How should a judge decide the case? The text of the statute requires a driver's license or a moped operator's permit. The text does not say anything about the license or permit being valid. So what about a suspended license or permit?  If the intent of the legislature was to require a valid license or permit, that intent was not made explicit in the text of the statute.

As a result, this statute appears to be problematic. Whose job is it to fix it? Judges, or the legislature?

On one hand, a judge might say: clearly, the purpose of this statute is to limit the driving of mopeds to those with valid licenses or permits. Those people on a suspended license can't drive a car, so why should they be allowed to drive a moped (or anything else)? By this method, the judge would effectively be reading the statute as requiring a valid license or permit, even though the word valid isn't in the text itself. This is a problem: 58. The false notion that the spirit of a statute should prevail over its letter, p. 341.

Additionally, when a statute isn't clear about the situations to which it applies (does it require a valid license, or just a license, even if it is suspended?), the rule of lenity may be considered. 49. Rule of Lenity. Ambiguity in a statute defining a crime or imposing a penalty should be resolved in the defendant's favor (p. 296).

At least in some cases, judges have dismissed cases involving such drivers because they had licenses or permits, albeit suspended, because the statute's text does not require validity of the license or permit. By this method, judges are simply interpreting the text without trying to import the intent of the legislator (as if that were even possible). In other words, if the statute is a problem, legislators ought to take note and change the law. Do not rely on the courts to fix it.

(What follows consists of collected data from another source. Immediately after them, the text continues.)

First-principles data

Compound & Space group & Theory & Result \\
\hline
YRhPdAu & Pmmm, #47 & r2SCAN meta-GGA & interband contribution to ε$_2$ at 0.5 eV 24; interband contribution to ε$_2$ at 0.75 eV 14; interband contribution to ε$_2$ at 1 eV 10; interband contribution to ε$_2$ at 1.25 eV 17; interband contribution to ε$_2$ at 1.5 eV 16; interband contribution to ε$_2$ at 2 eV 22 \\
Co$_4$Cu & I4/m, #87 & r2SCAN meta-GGA & interband contribution to ε$_2$ at 3 eV 14; interband contribution to ε$_2$ at 5 eV 4.9 \\
SrPd$_2$GeSb & P4/nmm, #129 & r2SCAN meta-GGA & interband contribution to ε$_2$ at 0.5 eV 52; interband contribution to ε$_2$ at 0.75 eV 38; interband contribution to ε$_2$ at 1 eV 31; interband contribution to ε$_2$ at 1.25 eV 20; interband contribution to ε$_2$ at 1.5 eV 15; interband contribution to ε$_2$ at 2 eV 8.5 \\
Cs$_4$AgSb$_2$Cl$_{12}$ & R$\bar{3}$m, #166 & r2SCAN+rVV10 & interband contribution to ε$_2$ at 3 eV 0.43; interband contribution to ε$_2$ at 5 eV 3.7 \\
YCu$_5$ & F$\bar{4}$3m, #216 & r2SCAN meta-GGA & interband contribution to ε$_2$ at 3 eV 9.5; interband contribution to ε$_2$ at 5 eV 8.2 \\
Ta$_{14}$NbAl & Cmmm, #65 & r2SCAN meta-GGA & interband contribution to ε$_2$ at 0.5 eV 131; interband contribution to ε$_2$ at 0.75 eV 60; interband contribution to ε$_2$ at 1 eV 37; interband contribution to ε$_2$ at 1.25 eV 28; interband contribution to ε$_2$ at 1.5 eV 23; interband contribution to ε$_2$ at 2 eV 14 \\
MgHfNi$_2$ & Fm$\bar{3}$m, #225 & r2SCAN meta-GGA & interband contribution to ε$_2$ at 0.5 eV 87; interband contribution to ε$_2$ at 0.75 eV 27; interband contribution to ε$_2$ at 1 eV 8.8; interband contribution to ε$_2$ at 1.25 eV 5.2; interband contribution to ε$_2$ at 1.5 eV 4.6; interband contribution to ε$_2$ at 2 eV 9.5 \\
Mg$_3$TiPt$_4$ & P4/mmm, #123 & r2SCAN meta-GGA & interband contribution to ε$_2$ at 0.5 eV 58; interband contribution to ε$_2$ at 0.75 eV 52; interband contribution to ε$_2$ at 1 eV 51; interband contribution to ε$_2$ at 1.25 eV 37; interband contribution to ε$_2$ at 1.5 eV 24; interband contribution to ε$_2$ at 2 eV 16 \\
NbPd$_{14}$Zn & P4/mmm, #123 & r2SCAN meta-GGA & interband contribution to ε$_2$ at 0.5 eV 89; interband contribution to ε$_2$ at 0.75 eV 67; interband contribution to ε$_2$ at 1 eV 54; interband contribution to ε$_2$ at 1.25 eV 46; interband contribution to ε$_2$ at 1.5 eV 44; interband contribution to ε$_2$ at 2 eV 25 \\
Ca4PtGe3 & Pmm2 & r2SCAN meta-GGA & interband contribution to ε$_2$ at 0.5 eV 16; interband contribution to ε$_2$ at 0.75 eV 18; interband contribution to ε$_2$ at 1 eV 16; interband contribution to ε$_2$ at 1.25 eV 14; interband contribution to ε$_2$ at 1.5 eV 11; interband contribution to ε$_2$ at 2 eV 11 \\
CaCu$_4$Si$_3$ & P4/mmm, #123 & r2SCAN meta-GGA & interband contribution to ε$_2$ at 3 eV 5.7; interband contribution to ε$_2$ at 5 eV 7.6 \\
La$_2$BiNF & I$\bar{4}$m2, #119 & r2SCAN meta-GGA & interband contribution to ε$_2$ at 3 eV 6.6; interband contribution to ε$_2$ at 5 eV 8.2 \\
CaIr$_3$Si$_7$ & R$\bar{3}$c, #167 & r2SCAN meta-GGA & interband contribution to ε$_2$ at 0.5 eV 21; interband contribution to ε$_2$ at 0.75 eV 14; interband contribution to ε$_2$ at 1 eV 11; interband contribution to ε$_2$ at 1.25 eV 11; interband contribution to ε$_2$ at 1.5 eV 8.9; interband contribution to ε$_2$ at 2 eV 13 \\
Ta$_2$AuAl & Pmmm, #47 & r2SCAN meta-GGA & interband contribution to ε$_2$ at 3 eV 19; interband contribution to ε$_2$ at 5 eV 8.2 \\
YbAuBi & P6$_3$mc, #186 & r2SCAN+rVV10 & interband contribution to ε$_2$ at 0.5 eV 30; interband contribution to ε$_2$ at 0.75 eV 25; interband contribution to ε$_2$ at 1 eV 19; interband contribution to ε$_2$ at 1.25 eV 17; interband contribution to ε$_2$ at 1.5 eV 13; interband contribution to ε$_2$ at 2 eV 17 \\
Sc2Pd2Ga3 & C2/m & r2SCAN meta-GGA & interband contribution to ε$_2$ at 3 eV 10; interband contribution to ε$_2$ at 5 eV 8.7 \\
FeNi$_4$Pt$_4$ & I4/mmm, #139 & r2SCAN meta-GGA & interband contribution to ε$_2$ at 3 eV 12; interband contribution to ε$_2$ at 5 eV 5.4 \\
half-Heusler LaPtBi & - & r2SCAN+rVV10 & interband contribution to ε$_2$ at 3 eV 7.2; interband contribution to ε$_2$ at 5 eV 12 \\
La5MgCu4 & P4/mmm & r2SCAN meta-GGA & interband contribution to ε$_2$ at 3 eV 8.2; interband contribution to ε$_2$ at 5 eV 6.6 \\
Ag$_8$BiSe$_6$ & R$\bar{3}$, #148 & r2SCAN meta-GGA & interband contribution to ε$_2$ at 0.5 eV 3.7; interband contribution to ε$_2$ at 0.75 eV 1.8; interband contribution to ε$_2$ at 1 eV 2.1; interband contribution to ε$_2$ at 1.25 eV 1.3; interband contribution to ε$_2$ at 1.5 eV 0.73; interband contribution to ε$_2$ at 2 eV 6.9 \\
Pd$_3$PtZn$_4$ & Pmmm, #47 & r2SCAN meta-GGA & interband contribution to ε$_2$ at 0.5 eV 71; interband contribution to ε$_2$ at 0.75 eV 20; interband contribution to ε$_2$ at 1 eV 12; interband contribution to ε$_2$ at 1.25 eV 9.9; interband contribution to ε$_2$ at 1.5 eV 9.1; interband contribution to ε$_2$ at 2 eV 9.5 \\
Y$_4$RuTe$_3$ & Cmmm, #65 & r2SCAN+rVV10 & interband contribution to ε$_2$ at 3 eV 8.1; interband contribution to ε$_2$ at 5 eV 10 \\
Hf$_4$IrAg & P4/mmm, #123 & r2SCAN meta-GGA & interband contribution to ε$_2$ at 3 eV 17; interband contribution to ε$_2$ at 5 eV 10 \\
AgBi$_4$Te$_7$ & P$\bar{3}$m1, #164 & r2SCAN+rVV10 & interband contribution to ε$_2$ at 3 eV 24; interband contribution to ε$_2$ at 5 eV 2.5 \\
Ti$_2$TeS$_2$ & P2$_1$/m, #11 & r2SCAN meta-GGA & interband contribution to ε$_2$ at 3 eV 10; interband contribution to ε$_2$ at 5 eV 7.8 \\
La$_3$Ru & Cmcm, #63 & r2SCAN meta-GGA & interband contribution to ε$_2$ at 0.5 eV 86; interband contribution to ε$_2$ at 0.75 eV 57; interband contribution to ε$_2$ at 1 eV 44; interband contribution to ε$_2$ at 1.25 eV 30; interband contribution to ε$_2$ at 1.5 eV 24; interband contribution to ε$_2$ at 2 eV 22 \\
LaPd$_4$Sb & Cmmm, #65 & r2SCAN meta-GGA & interband contribution to ε$_2$ at 0.5 eV 47; interband contribution to ε$_2$ at 0.75 eV 44; interband contribution to ε$_2$ at 1 eV 31; interband contribution to ε$_2$ at 1.25 eV 29; interband contribution to ε$_2$ at 1.5 eV 23; interband contribution to ε$_2$ at 2 eV 14 \\
ZrTaMn$_2$ & P4/mmm, #123 & r2SCAN meta-GGA & interband contribution to ε$_2$ at 3 eV 25; interband contribution to ε$_2$ at 5 eV 12 \\
La$_2$Ni$_4$AgAs$_3$ & P$\bar{4}$m2, #115 & r2SCAN meta-GGA & interband contribution to ε$_2$ at 3 eV 9.9; interband contribution to ε$_2$ at 5 eV 7.6 \\
Pd$_2$PtGe & P4/mmm, #123 & r2SCAN meta-GGA & interband contribution to ε$_2$ at 3 eV 18; interband contribution to ε$_2$ at 5 eV 6.6 \\
Sc2Mg3Ru & P4/mmm & r2SCAN meta-GGA & interband contribution to ε$_2$ at 3 eV 11; interband contribution to ε$_2$ at 5 eV 4.4 \\
Y$_4$Ru$_3$Cu & P4/mmm, #123 & r2SCAN meta-GGA & interband contribution to ε$_2$ at 3 eV 10; interband contribution to ε$_2$ at 5 eV 9.7 \\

That appears to be precisely what legislators in Maryland want to do. House Bill 3 would change the text of § 16-101(b) to read (additions in BOLD CAPS):
[e]ach individual operating on any highway in this State a moped, as defined in § 11-134.1 of this article or a motor scooter, as defined in § 11-134.5 of this article, shall have with the individual:
   (1) A VALID driver's license issued to the individual under this title, which license may be of any class issued by the Administration;
   (2) If the individual is a nonresident of this State, a VALID DRIVER'S license to drive issued to the individual by the state or country of the individual's residence, which license may be for any class of vehicle; or
   (3) A VALID moped operator's permit issued to the individual under this subtitle.
Having the legislature "fix" the law is preferable to judges reading a non-textual purpose into the law because it encourages the legislature to write better laws in the future. If  judges do read non-textual purposes into the law, legislatures will become lazy knowing that the courts will "fix" their problems. This is a problem--the legislature did not vote (and the Governor did not sign) on "intent" or "purpose," but only on the text as it is currently written (67. The false notion that the purpose of interpretation is to discover intent, p. 391).

A final, related issue is one contained within the article cited above:
[Cycle World owner] Riehl doesn’t support changing the [moped] law, saying a change that took effect Oct. 1 left him with a warehouse full of scooters. That law, sponsored by [Delegate] Beidle, requires operators of scooters to register their vehicles with the state and insure them. “(In 2011) we sold 25 between November and January for the holiday season,” he said. “You know what we sold since October? Zero.”
In other words, the moped licensing law is bad for business. Is there any role for the legislature in disposing of "bad" (but otherwise valid) laws? No. In his dissent in Griswold v. Connecticut, Justice Stewart wrote that Connecticut's contraceptives law was "uncommonly silly," yet it did not violate the Constitution. Justice Thomas echoed Justice Stewart's concerns in Lawrence v. Texas. The courts may be sympathetic to bad laws, but this is not a reason to dispose of them.